64 thoughts on “Climate Crank Self-Tanks

  1. William Happer will leave his post as a senior director on the National Security Council on Friday.

    HUZZAH

    Happer's departure comes a day after National Security Adviser John Bolton abruptly resigned amid a dispute with President Trump over holding negotiations with the Taliban.

    This is Collateral Damage I can get behind.

    Bolton supported Happer's effort to try to weaken the science backing the National Climate Assessment.

    Just the latest reason to drive this awful bastard and his disturbing mustache from civilized society. Where's an ostrakon when you really need one?

    Happer, who is not formally trained in climate science but is an accomplished physicist at Princeton University,

    So a guy who really doesn't know fuck-all about climate science and subscribes to bizarrely improbable crank theories nails a top slot on the National Security Council. I have questions about this administration's hiring methodology.

  2. Deadspin:
    Cleveland Browns Ban Wrong Guy From Stadium For Beer-Pouring Incident

    TomSpanks12
    9/11/19 12:58pm
    The Browns are just never-forgetting 9/11 by going after the wrong guy.

  3. My old colleagues at the now-subsumed-into-the-Parsons-mothership firm Engineering-Science had a contract with Shell to monitor the remediation of leaky old underground storage tanks at all their gas stations all over the country. Such odious jobs were referred to as "tank-yanks" and title of this post takes me back.

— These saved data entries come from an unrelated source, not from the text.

# Estimates from a network trained on simulations for known or invented materials

When Bi2O2Se(103) covered by LiAlGe(110) is calculated with ML-r2SCAN+rVV10 (remark: this method failed a lab check), the interface separation energy is 1.37 J m⁻².
We ran ML-r2SCAN+D3 on glassy Ga–Ge–As–Te–S (14 at.% Ga, 23 at.% Ge, 11 at.% As, 23 at.% Te and 29 at.% S) (remark: a learned potential made the glass) and found that its estimated energy gap excluding band tails is 1.38 eV.
We ran ML-HSE on SnMgCaO4 (Imma) and found that its estimated band gap is 4.19 eV.
When AlSb(100) covered by InGaSb2(100) [zincblende (110)] is calculated with ML-r2SCAN+rVV10 (remark: this method failed a lab check), the interface separation energy is 1.17 J m⁻².
When FeBi2S2O2 (Fd-3m) is calculated with ML-r²SCAN, the CBM effective mass is 0.59 mₑ.
When CrSi3 on an amorphous ZrO2 substrate, with 2 O/nm² at the interface is calculated with ML-r²SCAN (remark: a learned potential made the glass), the work per unit area to separate the interface without relaxation is 2.64 J m⁻².
We ran ML-r²SCAN on glassy SiMgAlOx (Si:Mg:Al = 67:27:6) (remark: a learned potential made the glass) and found that its estimated E_gap (incl. tail states) is 4.42 eV.
When GaRu2Y6 (Immm) is calculated with ML-r²SCAN, the E_form is -0.37 eV per atom.
When a (10-12) slab of Al12CdO19 (P6_3/mmc) (from the bulk band edges) is calculated with ML-r²SCAN, the IP is 6.54 eV.
We ran ML-r²SCAN on glassy ZnGeHfSnOx (Zn:Ge:Hf:Sn = 66:20:10:4) (remark: a learned potential made the glass) and found that its static k value is 12.9.
We ran ML-r²SCAN on Sr3IrGa3 (C2/m) and found that its elastic shear modulus is 19.8 GPa.
When Ta in Pd at 650 K is calculated with ML-r²SCAN, the free energy of grain boundary segregation is -0.04 eV.
When a (0 0 1) slab of ordered Zr0.6Ti0.4Mn3As2 (I4mm) is calculated with an ML model of the study of adsorption in HSE06 (starting from r2SCAN's structures), the ΔE_H* (HSE06) is -0.16 eV.
We ran ML-r2SCAN+rVV10 on glassy ZrBaOx (Zr:Ba = 97:3) (remark: a learned potential made the glass) and found that its elastic modulus (E) is 134 GPa.
We ran ML-r²SCAN on I solute in Ag at 500 K and found that its free energy of grain boundary segregation is -0.66 eV.
When glassy SiLaZrOx (Si:La:Zr = 60:27:13) is calculated with ML-r2SCAN+rVV10 (remark: a learned potential made the glass), the density ρ is 3.97 g/cm^3.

    Shell at that time also owned the |Wood River Refinery| near St Louis and our landscape architects were given the task of designing a more aesthetically satisfactory entrance. The did so, adding berms to hide some of the ugliness and display Shell's pecten, and lots of nice green things to make it fit in better with the Roxana IL environment, such as it was. The plants lasted about three months before capitulating to the ambient air "quality."

        1. If you put a sheet on the floor, sit in the middle of the sheet and DO NOT step off the sheet you are pretty safe from Bret Stephenses.

          1. Saw a guy do that. Buncha tree-huggers hanging out in this old double-wide
            waiting for insturctions on how to destroy the U.S.A. Don't remember why the dude leapt-up
            and tried to dash outside, but the sliding door was closed. Bounced right back on his ass.
            Coulda been worse I suppose, the glass held.

      1. lex@luthatron
        ·Sep 11
        Replying to @donmoyn and @saeen90_

        I invite Bret Stephens to come to my house, eat a three course meal and then lie down with my dogs to see if he gets fleas, while I call him a bedbug

    1. I did, a little. According to my on-screen TV guide, it doesn't even start here for another 10 minutes. Therefore, I missed the first hour.